Thu Sep 8 12:49:49 PDT 2016

arsenm added inline comments.

================
Comment at: lib/Target/AMDGPU/AMDGPUTargetMachine.cpp:561-564
@@ -560,1 +560,6 @@
+
+  // This must be run immediately after phi elimination and before
+  // TwoAddressInstructions, otherwise the processing of the tied operand of
+  // SI_ELSE will introduce a copy of the tied operand source after the else.
+  insertPass(&PHIEliminationID, &SILowerControlFlowID, false);
 
----------------
nhaehnle wrote:
> Since the pass now actually runs even before machine scheduling, wouldn't it be better to add this elsewhere, e.g. addPreRegAlloc? That would also eliminate the duplicate code below.
No, this needs to be run as part of regalloc to be post-SSA. It's easier to think about the two reg alloc paths as completely different

================
Comment at: lib/Target/AMDGPU/SIInstrInfo.cpp:853-871
@@ -852,4 +852,21 @@
   default: return AMDGPUInstrInfo::expandPostRAPseudo(MI);
-
+  case AMDGPU::S_MOV_B64_term: {
+    // This is only a terminator to get the correct spill code placement during
+    // register allocation.
+    MI.setDesc(get(AMDGPU::S_MOV_B64));
+    break;
+  }
+  case AMDGPU::S_XOR_B64_term: {
+    // This is only a terminator to get the correct spill code placement during
+    // register allocation.
+    MI.setDesc(get(AMDGPU::S_XOR_B64));
+    break;
+  }
+  case AMDGPU::S_ANDN2_B64_term: {
+    // This is only a terminator to get the correct spill code placement during
+    // register allocation.
+    MI.setDesc(get(AMDGPU::S_ANDN2_B64));
+    break;
+  }
   case AMDGPU::V_MOV_B64_PSEUDO: {
     unsigned Dst = MI.getOperand(0).getReg();
----------------
nhaehnle wrote:
> This looks redundant with what's in the exec-optimize pass.
It's not, these are still required in the no-opt cases when the pass doesn't run

================
Comment at: lib/Target/AMDGPU/SILowerControlFlow.cpp:212-216
@@ -169,1 +211,7 @@
 
+  // We are running before TwoAddressInstructions, and si_else's operands are
+  // tied.

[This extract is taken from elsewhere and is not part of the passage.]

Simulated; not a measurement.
{"formula": "Cu9Al2Ge", "space_group": "P4/mmm", "property": "electric field gradients and quadrupole couplings", "method": {"name": "r²SCAN", "program": "dft", "known_error": "In our tests on 74 crystals, 83 quadrupole couplings of various elements lay typically 10% from the measured ones, and within 25% four times in five, though small ones can be far off."}, "notes": ["The gradients are for atoms at rest. Vzz is the tensor's principal value of largest size. A coupling is the size of eQVzz/h, for the isotope's tabulated quadrupole moment Q (Stone, IAEA, INDC(NDS)-0833, 2021). A site's number counts its element's sites in the structure's order."], "caution": "Some of these results are doubtful; see the notes after them.", "structure": {"cell": {"a": 3.652, "c": 10.936}, "sites": [["Cu", "1a", 0, 0, 0], ["Cu", "2e", 0, 0.5, 0.5], ["Cu", "2g", 0, 0, 0.3327], ["Cu", "4i", 0, 0.5, 0.1674], ["Al", "2h", 0.5, 0.5, 0.3342], ["Ge", "1c", 0.5, 0.5, 0]], "relaxed_in": "r²SCAN", "starting_structure": "a calculated one from the Alexandria database"}, "values": {"sites": {"Cu1": {"Vzz_1e21_V_per_m2": -2.73, "asymmetry": 0.0, "Vzz_axis": "along c", "isotope": "63Cu", "quadrupole_coupling_size_MHz": 14.5, "highest_NQR_line_MHz": 7.26}, "Cu2": {"Vzz_1e21_V_per_m2": -2.18, "asymmetry": 0.07, "Vzz_axis": "at right angles to c", "isotope": "63Cu", "quadrupole_coupling_size_MHz": 11.6, "highest_NQR_line_MHz": 5.79}, "Cu3": {"Vzz_1e21_V_per_m2": -2.66, "asymmetry": 0.0, "Vzz_axis": "along c", "isotope": "63Cu", "quadrupole_coupling_size_MHz": 14.1, "highest_NQR_line_MHz": 7.07}, "Cu4": {"Vzz_1e21_V_per_m2": -3.09, "asymmetry": 0.12, "Vzz_axis": "at right angles to c", "isotope": "63Cu", "quadrupole_coupling_size_MHz": 16.4, "highest_NQR_line_MHz": 8.24}, "Al": {"Vzz_1e21_V_per_m2": 0.0}, "Ge": {"Vzz_1e21_V_per_m2": null}}}, "ground_state": {"method": "r²SCAN", "program": "dft", "energy_above_hull_meV_per_atom": 21, "magnetic_order": "none"}, "notes_on_the_results": {"notes": ["In 10²¹ V/m², Vzz comes out as +0.93 (asymmetry 0.00) at Ge. That isn't given as a value, since it changes much with the k-points.", "At Cu1, a coarser mesh of k-points changes the gradient by 6%.", "At Cu2, a coarser mesh of k-points changes the gradient by 7%.", "By Löwdin's projections, Cu1's d orbitals hold 9.74 electrons, and dxy + dx²−y² − (dxz + dyz)/2 − dz² is −0.05, with z along the axis of Vzz; Cu3's d orbitals hold 9.75 electrons, and dxy + dx²−y² − (dxz + dyz)/2 − dz² is −0.03, with z along the axis of Vzz; Cu4's d orbitals hold 9.75 electrons, and dxy + dx²−y² − (dxz + dyz)/2 − dz² is −0.05, with z along the axis of Vzz. These counts move charge from anions to cations, so they compare only between sites with like neighbours, and to about 0.03 electron. A positive imbalance makes Vzz more positive, but uneven p orbitals, which aren't counted, often outweigh it.", "At Al, Vzz is under 0.005 in size, and is counted as zero."]}, "run_times": {"this_property": ["r²SCAN single point with electric field gradients (12 atoms, 1,296 k-points): 15 s on 16 vCPUs (AMD EPYC).", "r²SCAN single point with electric field gradients (12 atoms, 588 k-points): 19 s on 4 vCPUs (AMD EPYC).", "r²SCAN single point (12 atoms, 588 k-points): 25 s on 4 vCPUs (AMD EPYC).", "Together these used 6.9 vCPU-minutes."]}}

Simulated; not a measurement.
{"formula": "AgCuF4", "space_group": "C2/c", "property": "magnetic ground state among collinear orders", "method": {"name": "r²SCAN+U (U = 3 eV on Cu)", "program": "dft", "known_error": "It can choose the wrong order, or give one to a crystal that really has none, and on three antiferromagnets of divalent Cu in our tests, r²SCAN with a U made the strongest coupling 1.3 to 1.9 times the measured one. Its competing phases and elements may have used any of our builds. Put on one zero, their energies agreed within 0.13 meV per atom in nine of ten, but about one magnetic run in fifty ended in another state."}, "notes": ["The moments are spins alone, and a site's is that within a sphere whose radius is about 0.4 of its atom's shortest bond.", "A label such as F1 counts that element's sites, in the structure's order.", "Where Cu is beyond divalent, the gap and the moments can be false: r²SCAN with a U gave both to LaCuO₃, whose films are paramagnetic metals (Wang et al., arXiv:2504.07369, 2025)."], "caution": "Some of these results are doubtful; see the notes after them.", "structure": {"cell": {"a": 7.22, "b": 10.409, "c": 5.261, "beta": 132.47}, "sites": [["Ag", "4e", 0, 0.1307, 0.25], ["Cu", "4e", 0, 0.6148, 0.25], ["F", "8f", 0.1473, 0.2623, 0.6629], ["F", "8f", 0.2314, 0.4931, 0.3178]], "relaxed_in": "r²SCAN+U (U = 3 eV on Cu)", "starting_structure": "a calculated one from the Alexandria database"}, "values": {"magnetic_order": "ferrimagnetic", "kind_of_order_is_decided_in_this_method": true, "net_moment_μB_per_formula_unit": 0.0, "site_moments_μB": {"Ag": 0.56, "Cu": -0.76, "F1": 0.05, "F2": 0.05}, "list_of_orders": [{"order": "the ground state's order (spins opposed in none of the Cu–Cu pairs at 3.55 Å, all of the Ag–Cu pairs at 3.61 Å, none of the Ag–Ag pairs at 3.65 Å and all of the Ag–Cu pairs at 3.73 Å)", "energy_meV_per_magnetic_atom": 0}, {"order": "spins opposed in all of the Cu–Cu pairs at 3.55 Å, none of the Ag–Cu pairs at 3.61 Å, all of the Ag–Ag pairs at 3.65 Å and all of the Ag–Cu pairs at 3.73 Å", "energy_meV_per_magnetic_atom": 0.1}, {"order": "spins opposed in all of the Cu–Cu pairs at 3.55 Å, half of the Ag–Cu pairs at 3.61 Å, half of the Ag–Ag pairs at 3.65 Å and all of the Ag–Cu pairs at 3.73 Å", "energy_meV_per_magnetic_atom": 10.6}]}, "ground_state": {"method": "r²SCAN+U", "program": "dft", "energy_above_hull_meV_per_atom": 66}, "notes_on_the_results": {"notes": ["By their coarse meshes of k-points, the list's energies can be several meV off.", "Spins are parallel out to 3.55 Å, and opposed in all of the Ag–Cu pairs at 3.61 Å and in none of the Ag–Ag pairs at 3.65 Å.", "This is the lowest state found from 28 collinear starts. The list's distances and energies, per Ag or Cu atom, are from rougher runs with fewer k-points, on the structure relaxed from parallel spins. Some spins of a parallel start turned over by themselves, so there is no relaxed parallel state to compare with. The list leaves out further states, from +11.5 up.", "The electrons with a U may settle in several states, and this is the lowest that a search found in this cell.", "The crystal has moments on Ag, which has no U, and in our tests on such compounds the gap in r²SCAN+U was typically a third of HSE06's."]}}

In order to correctly tie the registers, split this into a copy of
+  // the src like it does.
+  BuildMI(MBB, Start, DL, TII->get(AMDGPU::COPY), DstReg)
+    .addOperand(MI.getOperand(1)); // Saved EXEC
+
----------------
nhaehnle wrote:
> What is the reason for SI_ELSE's operands being tied? I think I remember why they were tied while lowering happened after regalloc: it was a trick to make sure the live ranges of the register after lowering were subsets of the live ranges before lowering.
> 
> But now that the lowering happens before regalloc, that seems unnecessary. Am I missing something?
I'm not sure, this was just preserving what it already did


https://reviews.llvm.org/D24216